I'm very impressed with how dogged he was in getting his inventions out there even though he was screwed over by everyone.  Employees, business partners, competitors, distributors, all took advantage of him and he ended up in court numerous times to defend his patents or get paid what he was owed.  Some of the stories are very interesting because of the variant perception that he has, but also his knack for getting to the root of problems when people over complicate them.  When someone asked Munger why, after reading Barron's for 50 years, he went all in on Tenneco.  He replied "it was cheap."   Dyson had the same epiphany when he was forced out of his own company and was sitting around doing housework and disappointed in how bad the vacuum worked.  It loses suction as soon as the bag starts to get stuff in it, so he tried to figure out a way to make a vacuum cleaner without a bag. 

 

Here's an example of people overthinking the simple stuff.  A reporter asked him this question when the Vacuum was gaining notoriety: 

 

"The area where the dust collects is transparent, thus parading all our detritus on the outside, and turning the classic design inside out.
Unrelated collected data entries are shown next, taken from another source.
| 47 | 3.44 | Br 77% | 0.27 | 0.37 | 0.37 | 0.34 |
| 48 | 3.46 | Br 75% | 0.17 | 0.42 | 0.39 | 0.33 |
| 49 | 3.51 | Br 97% | 0.67 | 0.67 | 0.62 | 0.66 |
| 50 | 3.59 | Br 90% | 0.47 | 0.49 | 1.44 | 0.80 |
| 51 | 3.78 | Br 99% | 0.68 | 0.55 | 0.50 | 0.57 |
| 52 | 3.86 | Br 83% | 0.17 | 0.45 | 0.60 | 0.41 |
| 53 | 3.87 | Br 88% | 0.26 | 0.39 | 0.66 | 0.43 |
| 54 | 3.97 | Br 87% | 0.28 | 0.80 | 0.82 | 0.63 |
| 55 | 4.13 | Br 98% | 0.25 | 0.38 | 0.90 | 0.51 |
| 56 | 4.42 | Br 85% | 0.37 | 0.25 | 0.85 | 0.49 |
| 57 | 4.57 | Br 89% | 0.26 | 0.50 | 0.47 | 0.41 |
| 58 | 4.62 | Br 100% | 0.22 | 0.07 | 0.91 | 0.40 |
| 59 | 4.72 | Br 94% | 0.56 | 0.48 | 0.61 | 0.55 |
| 60 | 4.84 | Br 96% | 0.69 | 0.36 | 0.06 | 0.37 |
| 61 | 5.01 | Br 93% | 0.35 | 0.25 | 0.46 | 0.35 |
| 62 | 5.03 | Br 79% | 0.50 | 0.28 | 0.86 | 0.55 |
| 63 | 5.04 | Br 95% | 0.24 | 0.30 | 0.41 | 0.32 |
| 64 | 5.20 | Br 96% | 0.64 | 0.33 | 0.27 | 0.41 |
| 65 | 5.48 | Br 67% | 0.95 | 0.28 | 0.21 | 0.48 |
| 66 | 5.63 | Br 71% | 0.44 | 0.36 | 0.50 | 0.43 |
| 67 | 6.42 | Se 57% | 0.51 | 0.08 | 0.26 | 0.28 |
| 68 | 6.54 | Br 80% | 0.23 | 0.06 | −0.08 | 0.07 |
| 69 | 6.68 | Br 85% | 0.20 | 0.20 | 0.06 | 0.15 |
| 70 | 6.73 | Br 85% | 0.26 | 0.16 | −0.05 | 0.12 |
| 71 | 7.10 | Br 71% | 0.21 | 0.22 | −0.10 | 0.11 |
| 72 | 7.14 | Br 61% | 0.18 | 0.02 | −0.15 | 0.01 |
| 73 | 7.25 | Br 66% | 0.18 | 0.06 | −0.08 | 0.06 |
| 74 | 7.46 | Br 73% | 0.12 | 0.12 | 0.18 | 0.14 |
| 75 | 7.48 | Br 48% | 0.13 | −0.03 | 0.28 | 0.13 |
| 76 | 7.55 | Br 67% | 0.15 | 0.01 | 0.35 | 0.17 |
| 77 | 7.61 | Br 70% | 0.14 | 0.03 | 0.37 | 0.18 |
| 78 | 7.76 | Br 64% | 0.14 | −0.03 | 0.33 | 0.15 |
| 79 | 7.98 | Br 60% | 0.10 | 0.19 | 0.19 | 0.16 |
| 80 | 8.02 | Br 72% | 0.09 | 0.30 | 0.25 | 0.21 |
| 81 | 8.09 | Br 68% | 0.14 | 0.30 | 0.31 | 0.25 |

Over the whole mesh, with the branches numbered by frequency at each wave vector:

| Branch | Range (THz) | Mean γ | Its standard deviation | Heat capacity at 300 K (k) | Mostly |
| --- | --- | --- | --- | --- | --- |
| 1 | 0.13i to 0.79 | 4.37 | 2.08 | 0.981 | Br 68% |
| 2 | 0.11 to 0.85 | 3.66 | 0.59 | 0.999 | Br 69% |
| 3 | 0.17 to 0.92 | 3.63 | 0.39 | 0.999 | Br 71% |
| 4 | 0.40 to 0.98 | 3.47 | 0.32 | 0.999 | Br 72% |
| 5 | 0.43 to 1.01 | 3.52 | 0.34 | 0.998 | Br 73% |
| 6 | 0.64 to 1.04 | 3.47 | 0.30 | 0.998 | Br 73% |
| 7 | 0.69 to 1.07 | 3.48 | 0.29 | 0.998 | Br 74% |
| 8 | 0.83 to 1.10 | 3.41 | 0.32 | 0.998 | Br 73% |
| 9 | 0.89 to 1.12 | 3.33 | 0.33 | 0.998 | Br 72% |
| 10 | 0.98 to 1.16 | 3.29 | 0.27 | 0.997 | Br 73% |
| 11 | 1.11 to 1.23 | 3.30 | 0.30 | 0.997 | Br 78% |
| 12 | 1.17 to 1.30 | 2.89 | 0.25 | 0.997 | Br 88% |
| 13 | 1.24 to 1.33 | 2.69 | 0.25 | 0.996 | Br 89% |
| 14 | 1.30 to 1.41 | 2.28 | 0.29 | 0.996 | Br 88% |
| 15 | 1.38 to 1.46 | 2.18 | 0.21 | 0.996 | Br 88% |
| 16 | 1.41 to 1.50 | 2.33 | 0.15 | 0.995 | Br 91% |
| 17 | 1.48 to 1.58 | 2.27 | 0.21 | 0.995 | Br 90% |
| 18 | 1.54 to 1.63 | 2.26 | 0.20 | 0.995 | Br 91% |
| 19 | 1.60 to 1.66 | 2.23 | 0.18 | 0.994 | Br 94% |
| 20 | 1.64 to 1.72 | 2.16 | 0.14 | 0.994 | Br 94% |
| 21 | 1.71 to 1.78 | 2.14 | 0.16 | 0.994 | Br 92% |
| 22 | 1.78 to 1.92 | 1.48 | 0.20 | 0.993 | Br 86% |
| 23 | 1.86 to 2.01 | 1.34 | 0.15 | 0.992 | Br 87% |
| 24 | 1.98 to 2.07 | 1.07 | 0.09 | 0.991 | Br 81% |
| 25 | 2.05 to 2.10 | 1.15 | 0.08 | 0.991 | Br 81% |
| 26 | 2.10 to 2.22 | 1.14 | 0.05 | 0.990 | Br 92% |
| 27 | 2.18 to 2.27 | 0.96 | 0.09 | 0.989 | Br 85% |
| 28 | 2.26 to 2.30 | 0.97 | 0.09 | 0.989 | Br 84% |
| 29 | 2.30 to 2.35 | 0.94 | 0.05 | 0.989 | Br 86% |
| 30 | 2.33 to 2.40 | 1.11 | 0.10 | 0.988 | Br 91% |
| 31 | 2.37 to 2.47 | 0.92 | 0.11 | 0.987 | Br 89% |
| 32 | 2.46 to 2.51 | 0.77 | 0.16 | 0.987 | Br 85% |
| 33 | 2.49 to 2.63 | 0.79 | 0.06 | 0.986 | Br 86% |
| 34 | 2.53 to 2.65 | 0.84 | 0.12 | 0.986 | Br 88% |
| 35 | 2.62 to 2.69 | 0.83 | 0.08 | 0.985 | Br 89% |
| 36 | 2.68 to 2.74 | 0.78 | 0.10 | 0.984 | Br 80% |
| 37 | 2.72 to 2.82 | 0.81 | 0.14 | 0.984 | Br 81% |
| 38 | 2.84 to 2.97 | 0.62 | 0.07 | 0.982 | Br 85% |
| 39 | 2.98 to 3.12 | 0.34 | 0.07 | 0.981 | Br 74% |
| 40 | 3.06 to 3.17 | 0.50 | 0.08 | 0.980 | Br 89% |
| 41 | 3.17 to 3.22 | 0.29 | 0.03 | 0.979 | Br 86% |
| 42 | 3.19 to 3.28 | 0.35 | 0.05 | 0.978 | Br 89% |
| 43 | 3.24 to 3.31 | 0.27 | 0.05 | 0.977 | Br 77% |
| 44 | 3.29 to 3.34 | 0.28 | 0.08 | 0.977 | Br 84% |
| 45 | 3.32 to 3.39 | 0.32 | 0.05 | 0.976 | Br 87% |
| 46 | 3.35 to 3.43 | 0.37 | 0.05 | 0.976 | Br 91% |
| 47 | 3.41 to 3.45 | 0.33 | 0.06 | 0.975 | Br 82% |
| 48 | 3.44 to 3.48 | 0.38 | 0.05 | 0.975 | Br 83% |
| 49 | 3.46 to 3.50 | 0.41 | 0.12 | 0.975 | Br 81% |
| 50 | 3.59 to 3.68 | 0.77 | 0.03 | 0.972 | Br 90% |
| 51 | 3.62 to 3.78 | 0.43 | 0.08 | 0.971 | Br 99% |
| 52 | 3.83 to 3.88 | 0.43 | 0.08 | 0.969 | Br 91% |
| 53 | 3.86 to 3.95 | 0.52 | 0.08 | 0.968 | Br 88% |
| 54 | 3.92 to 4.19 | 0.58 | 0.03 | 0.966 | Br 87% |
| 55 | 4.13 to 4.23 | 0.53 | 0.04 | 0.963 | Br 95% |
| 56 | 4.41 to 4.49 | 0.47 | 0.04 | 0.959 | Br 87% |
| 57 | 4.44 to 4.63 | 0.49 | 0.06 | 0.958 | Br 88% |
| 58 | 4.47 to 4.70 | 0.44 | 0.03 | 0.957 | Br 93% |
| 59 | 4.62 to 4.73 | 0.46 | 0.05 | 0.955 | Br 97% |
| 60 | 4.72 to 4.85 | 0.35 | 0.02 | 0.952 | Br 95% |
| 61 | 4.82 to 5.02 | 0.37 | 0.03 | 0.951 | Br 96% |
| 62 | 5.02 to 5.12 | 0.31 | 0.07 | 0.947 | Br 94% |
| 63 | 5.03 to 5.16 | 0.47 | 0.07 | 0.946 | Br 87% |
| 64 | 5.14 to 5.27 | 0.46 | 0.04 | 0.945 | Br 86% |
| 65 | 5.28 to 5.54 | 0.45 | 0.02 | 0.940 | Br 73% |
| 66 | 5.49 to 5.67 | 0.41 | 0.02 | 0.936 | Br 68% |
| 67 | 6.43 to 6.65 | 0.15 | 0.04 | 0.913 | Br 77% |
| 68 | 6.55 to 6.71 | 0.16 | 0.03 | 0.911 | Br 81% |
| 69 | 6.64 to 6.77 | 0.17 | 0.02 | 0.909 | Br 83% |
| 70 | 6.70 to 7.06 | 0.21 | 0.04 | 0.906 | Br 56% |
| 71 | 7.04 to 7.31 | 0.07 | 0.02 | 0.897 | Br 61% |
| 72 | 7.16 to 7.45 | 0.05 | 0.03 | 0.893 | Br 56% |
| 73 | 7.25 to 7.52 | 0.10 | 0.03 | 0.890 | Br 62% |
| 74 | 7.38 to 7.60 | 0.12 | 0.03 | 0.888 | Br 65% |
| 75 | 7.50 to 7.70 | 0.16 | 0.02 | 0.885 | Br 71% |
| 76 | 7.54 to 7.77 | 0.17 | 0.02 | 0.883 | Br 70% |
| 77 | 7.61 to 7.83 | 0.16 | 0.02 | 0.881 | Br 66% |
| 78 | 7.76 to 7.97 | 0.17 | 0.02 | 0.878 | Br 66% |
| 79 | 7.87 to 8.03 | 0.20 | 0.02 | 0.875 | Br 69% |
| 80 | 7.93 to 8.21 | 0.18 | 0.02 | 0.873 | Br 62% |
| 81 | 8.06 to 8.47 | 0.17 | 0.04 | 0.867 | Br 59% |

The volume Grüneisen parameters of 2,500 modes of S2 picked at random from the mesh, of which 12 lie outside the plot. A positive one softens as the crystal swells. Modes with a negative one hold 0.0% of the heat capacity at 300 K.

Is this some post-modernist nod to the architectural style pioneered by Richard Rodgers at the Pompidou Center, where the air-conditioning and escalators, the very guts, are made into a self-referential design feature?"

 

"No", I replied.  "It's so you can see when it's full."

 

Eventually he learns from his mistakes and demands money up front for signing a deal, and guaranteed minimum payments etc.  So things work out in the end. This book had been sitting on my shelf for a while so I thought I should read it before getting rid of it by placing it in the free little library nook by my house.  I probably should check out the other book he published and see what he's up to.